She was recently brought to my attention, after having been given the go ahead to order some new books for our school library I was canvassing the children’s opinion as to what we should get. One child was a huge fan of Sparkes’ and suggested we should get some of her work. When the opportunity came up to review this, I jumped at the chance so that I could gauge whether she would be suitable.

This book, Destination Earth is a standalone adventure. I understand Sparkes usual format is to create a series of novels.

Here we meet Lucy, an alien, forced to flee from her planet by the invasion of a species called the Koth.

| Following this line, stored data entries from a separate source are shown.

Compound & Space group & Functional & Remark & Net moment [μB per atom] \\
\hline
IrV(BO$_{3}$)$_{2}$ & R-3 & r2SCAN+U & - & 0.00 \\
RbMnN2 & Fd-3m & DFT-r2SCAN & - & 0.00 \\
Sc$_{2}$WB$_{6}$ & R-3m & DFT-r2SCAN & - & 0.00 \\
Sc$_{2}$SnSe$_{4}$ & R-3m & r2SCAN+rVV10 & - & 0.00 \\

Lucy has been travelling to earth for ten years to see if she can make a new home on a planet where the environment and the inhabitants are not so far away from her own.

Lucy has been watching earth television and using the onboard computers on her ship to prepare herself for her arrival on earth and she is pretty confident that she has everything under control. That is until she steps off of her ship, onto the Isle of Wight, and meets two teenage children, brother and sister, Jay and Emma.

She realises that it might not be so simple to blend in after all, and when she realises that a Koth has hitched a lift on the outside of her ship and is about to invade earth the way it has her home, she knows that she will have to reveal who she is if she is going to save the planet.

This is an interesting story, and I was quite charmed by it. The story of the Koth only really comes into its own in the last third of the book, and to my mind is rather hurried and seems tacked on in places. The real story is about Lucy, her oddness, her fascination with earth and her assimilation. It is actually a coming of age novel with elements of science fiction. I enjoyed the coming of age elements, the science fiction bits less so, although I expect child readers might go the opposite way and find the long lead up to the adventure parts of the book more off putting than I did.

There is a whole sub plot which involves Lucy’s love for the Eighties band Level 42 which I found rather strange, and somewhat unnecessary. It was odder than the bits with the alien hitch hiking Koth, and didn’t really work for me at all, although I expect child readers will take it in their stride.

It is suitable for boy and girl readers aged 7-12, with a nice mix of characters, some interesting plot arcs and a very readable story. I will definitely pick up some of her earlier series to try now that I know what kind of thing to expect. Her work would be a great addition to any school library, particularly for older, more confident readers.